BC = If you were to make a definitive Swamp Dogg sampler what songs would you put on there. The ones that say who Swamp Dogg is?

SD = "Total Destruction To Your Mind" for sure. "Mama's Baby, Daddy's Maybe", "God Bless America For What?", "Sam Stone", I dunno there's so many. But from the new album I'd have to got with "I Need Some Money" and "Resurrection".

BC = So what's next for the Dogg?

SD = So much going on. I'm going to be releasing "Swamp Dogg Volumes 3 & 4" (Editor's note: currently SDEG Records has Swamp Dogg's first four albums as 2 on 1 cds called "The Excellent Sides Of Swamp Dogg" Vol. 1 & 2 on the market.). I got this album on Irma Thomas called "In Between Tears". Ruth Brown. Then there's Doris Duke & Sandra Phillips on one album together. I'm putting out that "Beatle Barker" album. The one with dogs, cats and cattle doing Beatles songs. I can't tell you how often people ask me for that one. So I'm gonna put it out and see what happens. I'm also....

Swamp went on to list an eclectic and long lost array of re-issue CDs too numerous to recall by memory. Visit his site swampdogg.net to learn more . One thing's for sure Swamp Dogg still has a lot of bark along with his trademark bite. And who would want it any other way?

 

CD Review

 Swamp Dogg "Resurrection" (SDEG) LISTEN

**** 1/2 The iconoclast Swamp Dogg is simply hard to categorize. Though vocally you can hear echoes of Jackie Wilson and Van Morrison his musical style is one of the most distinctive in the R & B world- R & B, Funk, Blues, Rock & Roll, Soul, Folk and so on. Initially he was hired by Atlantic Records as a producer and sometimes songwriter to create more basic Soul music in the 60s before Jerry Williams (given name) transformed into the incomparable Swamp Dogg. He achieved sheer brilliance (and wild eccentricity) right from the bat with 1970's "Total Destruction To Your Mind" which featured the classic "Synthetic World" and his one-and-only nationally charting record "Mama's Baby Daddy's Maybe" (R & B #33). He followed this up with a series of equally creative LPs ("Rat On", "Gag A Maggot", "Cuffed Collared & Tagged") featuring politically and racially charged gems like "Sam Stone", "God Bless America For What?", "Redneck", etc... Despite a decline in popularity with the mainstream he remained a cult figure and champion of afro-centric concerns up to the present day.

"Resurrection"  is his most provocative (and best) offering in decades (and not just for the crucifixion photo that dons the cover).

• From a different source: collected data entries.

stack of α-In2Se3-type Ga2Se3 (fourfold side up), α-In2Se3-type Ga2Se3 (fourfold side down) and α-In2Se3-type Ga2Se3 (fourfold side down) (bottom to top) in AcBbA BaAcB AbBcA stacking, bottom-up stacking notation, uppercase anions
functional: HSE06 on r²SCAN+rVV10 geometries
remark: not checked against measurements
VB maximum at 0.32 of the Γ-to-M segment (upper vacuum level set to zero): -6.624 eV
proportion of the valence-band-edge state localised in layer 1 from the bottom: 0.00 %
proportion of the valence-band-edge state localised in layer 2 from the bottom: 0.00 %
proportion of the valence-band-edge state localised in layer 3 from the bottom: 100 %
energy of the conduction band bottom at the zone centre with the top-side vacuum level set to zero: -6.206 eV
layer-projected weight of the conduction band minimum (CBM) on layer 1 from the bottom: 50 %

SnS-type phase of monolayer SnS, with -2% biaxial strain applied, after relaxing an initially polar structure
functional: r²SCAN
remark: not checked against measurements
absolute VBM position (referenced to the vacuum above): -4.901 eV
CBM energy referenced to the top-surface vacuum level: -3.128 eV

bilayer of H-MoSTe (S-Mo-Te from the bottom) on WSe2 in AbA BcB stacking, sites labeled bottom to top, uppercase for anions and lowercase for cations, strained to the same lattice parameter
functional: LDA
remark: not checked against measurements
absolute VBM position (referenced to the vacuum above): -3.823 eV
CBM energy referenced to the top-surface vacuum level: -3.545 eV

5-layer stack of H-MoTe2 in AbA BcB AbA BcB AbA stacking, bottom-up stacking notation, uppercase anions
functional: rev-vdW-DF2
remark: not checked against measurements
absolute VBM position (referenced to the vacuum above): -4.961 eV
CBM energy referenced to the top-surface vacuum level: -4.136 eV

bilayer heterostructure of H-MoSTe atop MoSe2 (stacking sequence AbA BaB, S-Mo-Te with S at the interface), sites labeled bottom to top, uppercase for anions and lowercase for cations, strained to the same lattice parameter
functional: HSE06 on r²SCAN+rVV10 geometries
remark: not checked against measurements
valence band edge Ev at the zone centre relative to the vacuum above the top surface: -4.031 eV
proportion of the valence-band-edge state localised in layer 1 from the bottom: 60 %
proportion of the valence-band-edge state localised in layer 2 from the bottom: 40 %
conduction-band minimum (CBM) located 0.56 of the way from Γ to K, measured from the upper-surface vacuum level: -3.133 eV
layer-projected weight of the conduction band minimum (CBM) on layer 1 from the bottom: 2 %
layer-projected weight of the conduction band minimum (CBM) on layer 2 from the bottom: 98 %

an antiparallel bilayer of PtS2 in AbC AcB stacking, at -2% biaxial strain, sites lettered from the bottom, anions in capitals
functional: rev-vdW-DF2 with spin-orbit coupling
remark: not checked against measurements
VBM relative to the vacuum level above (at 0.29 of the way from Γ to K): -5.951 eV
proportion of the valence-band-edge state localised in layer 1 from the bottom: 57 %
proportion of the valence-band-edge state localised in layer 2 from the bottom: 43 %
conduction-band minimum (CBM) located 0.71 of the way from Γ to K, measured from the upper-surface vacuum level: -4.875 eV
layer-projected weight of the conduction band minimum (CBM) on layer 1 from the bottom: 30 %
layer-projected weight of the conduction band minimum (CBM) on layer 2 from the bottom: 70 %

antiparallel bilayer of GaSe-type AlTe on InSe in AbbA BaaB stacking, sites labeled bottom to top, uppercase for anions and lowercase for cations, strained to the same lattice parameter
functional: LDA
remark: not checked against measurements
absolute VBM position (referenced to the vacuum above): -5.384 eV
CBM energy referenced to the top-surface vacuum level: -4.289 eV

two-layer vdW heterostructure stacked AbA BcB with MoSe2 beneath MoSSe (Se-Mo-S from the bottom), sites labeled bottom to top, uppercase for anions and lowercase for cations, strained to the same lattice parameter
functional: rev-vdW-DF2
remark: not checked against measurements
absolute VBM position (referenced to the vacuum above): -6.062 eV
CBM energy referenced to the top-surface vacuum level: -4.898 eV

single-layer Ga2S3 with an α-In2Se3-type structure, biaxial strain ε = -2%, relaxation started from a polar configuration, tetrahedrally coordinated metal below and octahedrally coordinated metal above
functional: HSE06 on r²SCAN+rVV10 geometries
remark: not checked against measurements
VB maximum at 0.27 of the Γ-to-M segment (upper vacuum level set to zero): -7.359 eV
conduction band minimum at M relative to the top vacuum level: -4.695 eV

1L-NbOCl2 in the NbOI2-type phase, with +2% biaxial strain applied, after relaxing an initially polar structure
functional: HSE06 on r²SCAN+rVV10 geometries
remark: not checked against measurements
valence band maximum relative to the vacuum above (at X): -6.664 eV
CBM at Y vs. vacuum (top surface): -4.698 eV

2L GaSe in the parallel AbbA BccB structure, bottom-up stacking notation, uppercase anions
functional: LDA
remark: not checked against measurements
absolute VBM position (referenced to the vacuum above): -5.623 eV
CBM energy referenced to the top-surface vacuum level: -4.047 eV

single-layer PtS2 stacked on polar single-layer Ga2S3 with the α-In2Se3 structure, 1×1 PtS2 on the octahedral side of a 1×1 polar layer, the latter strained to match with its dipole pointing away from the interface
functional: optB86b-vdW
remark: not checked against measurements
absolute VBM position (referenced to the vacuum above): -6.364 eV
CBM energy referenced to the top-surface vacuum level: -5.222 eV

bilayer of WSSe (Se-W-S from the bottom) on MoSSe (S-Mo-Se from the bottom) in AbA CaC stacking, sites labeled bottom to top, uppercase for anions and lowercase for cations, strained to the same lattice parameter
functional: rev-vdW-DF2 with spin-orbit coupling
remark: not checked against measurements
VB edge position at K relative to E_vac on the upper side: -5.801 eV
proportion of the valence-band-edge state localised in layer 1 from the bottom: 0.00 %
proportion of the valence-band-edge state localised in layer 2 from the bottom: 100 %
conduction-band minimum (CBM) located 0.55 of the way from Γ to K, measured from the upper-surface vacuum level: -4.630 eV
layer-projected weight of the conduction band minimum (CBM) on layer 1 from the bottom: 58 %
layer-projected weight of the conduction band minimum (CBM) on layer 2 from the bottom: 42 %

anti-aligned HfSe2-on-ZrSe2 bilayer in the AbC AcB registry, sites labeled bottom to top, uppercase for anions and lowercase for cations, strained to the same lattice parameter
functional: HSE06 on r²SCAN+rVV10 geometries
remark: not checked against measurements
valence band edge Ev at the zone centre relative to the vacuum above the top surface: -6.055 eV
proportion of the valence-band-edge state localised in layer 1 from the bottom: 86 %
proportion of the valence-band-edge state localised in layer 2 from the bottom: 14 %
conduction band minimum at M relative to the top vacuum level: -4.950 eV
layer-projected weight of the conduction band minimum (CBM) on layer 1 from the bottom: 100 %
layer-projected weight of the conduction band minimum (CBM) on layer 2 from the bottom: 0.00 %

stack of α-In2Se3-type In2S3 (fourfold side down), α-In2Se3-type In2S3 (fourfold side down) and α-In2Se3-type In2S3 (fourfold side up) (bottom to top) in AbBcA BcCaB CbAaC stacking, bottom-up stacking notation, uppercase anions
functional: rev-vdW-DF2 with spin-orbit coupling
remark: not checked against measurements; rough, as the gap is nearly or fully closed
VBM relative to the vacuum level above (at 0.41 of the way from Γ to K): -5.587 eV
proportion of the valence-band-edge state localised in layer 1 from the bottom: 0.00 %
proportion of the valence-band-edge state localised in layer 2 from the bottom: 54 %
proportion of the valence-band-edge state localised in layer 3 from the bottom: 46 %
energy of the conduction band bottom at the zone centre with the top-side vacuum level set to zero: -5.624 eV
layer-projected weight of the conduction band minimum (CBM) on layer 1 from the bottom: 89 %

1L-GeSe in the SnS-type phase, with -2% strain applied along armchair at constant zigzag lattice parameter, initialized polar and then relaxed
functional: r²SCAN
remark: not checked against measurements
absolute VBM position (referenced to the vacuum above): -4.988 eV
CBM energy referenced to the top-surface vacuum level: -3.352 eV

MoS2 monolayer on a polar CuInP2S6 monolayer, 2×2-on-1×1 heterostructure, misfit strain in the polar layer, its Cu side in contact, its dipole directed toward MoS2
functional: rev-vdW-DF2
remark: not checked against measurements
absolute VBM position (referenced to the vacuum above): -6.168 eV
CBM energy referenced to the top-surface vacuum level: -4.859 eV

single-layer ZrSe2 stacked on polar single-layer In2S3 with the α-In2Se3 structure, 1×1 ZrSe2 on the octahedral side of a 1×1 polar layer, the latter strained to match with its dipole pointing away from the interface
functional: optB86b-vdW
remark: not checked against measurements; rough, as the gap is nearly or fully closed
absolute VBM position (referenced to the vacuum above): -5.714 eV
CBM energy referenced to the top-surface vacuum level: -5.623 eV

an antiparallel bilayer of HfS2 on H-MoTe2 in AbA CbA stacking, sites lettered from the bottom, anions in capitals, strained to a common lattice
functional: r²SCAN+rVV10
remark: not checked against measurements; rough, as the gap is nearly or fully closed
VB edge position at K relative to E_vac on the upper side: -5.290 eV
proportion of the valence-band-edge state localised in layer 1 from the bottom: 100 %
proportion of the valence-band-edge state localised in layer 2 from the bottom: 0.00 %
conduction band minimum at M relative to the top vacuum level: -5.189 eV
layer-projected weight of the conduction band minimum (CBM) on layer 1 from the bottom: 3 %
layer-projected weight of the conduction band minimum (CBM) on layer 2 from the bottom: 97 %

The protesting "In Time Of War Who Wins" opens the record at a time in American history where anti-war sentiments are high. Despite the message the track is a winding, horn-heavy slice of energetic Soul- that Swamp Dogg sound. Even more so the catchy "No Deposit No Return", a great first single choice while "They Crowned An Idiot King" is a thinly veiled diatribe against the current rulership. Sample lyric: "Your mama told you about good and evil/The preacher told you about greed/But the biggest power you have to bear is stupidity/They crowned an idiot king/They kissed his ring". Perhaps more direct is the funky "America Is Bleeding" that looks with a jaundiced eye at the state of his country. Swamp says abortion/politics/homosexuality/race/religion/war distracts the people as the culture is dying. Still the centerpiece of the record is the twelve minute titled track, an unflinching treatise on the history of Black folk in America. "The notion of 'resurrection' is Biblical. We will rise from the death imposed on us by the evil events of history...we will restore our communities to the peaceful oasis of yesterday.". Deep messages are fine but if the music isn't just as inspired...fortunately it is. The only complaint is it's placement smack dab in the middle of the record.

Not all of "Resurrection" is dire and serious being half the record consists of lovely Soul songs reflecting Swamp's feelings for his new wife ("Today I Got Married", "Soul To Blessed Soul", "Love Song 4 U")- which balance this record out. When I spoke to Swamp about the LP he called it "The best thing I've done since "Total Destruction"". He may just be right.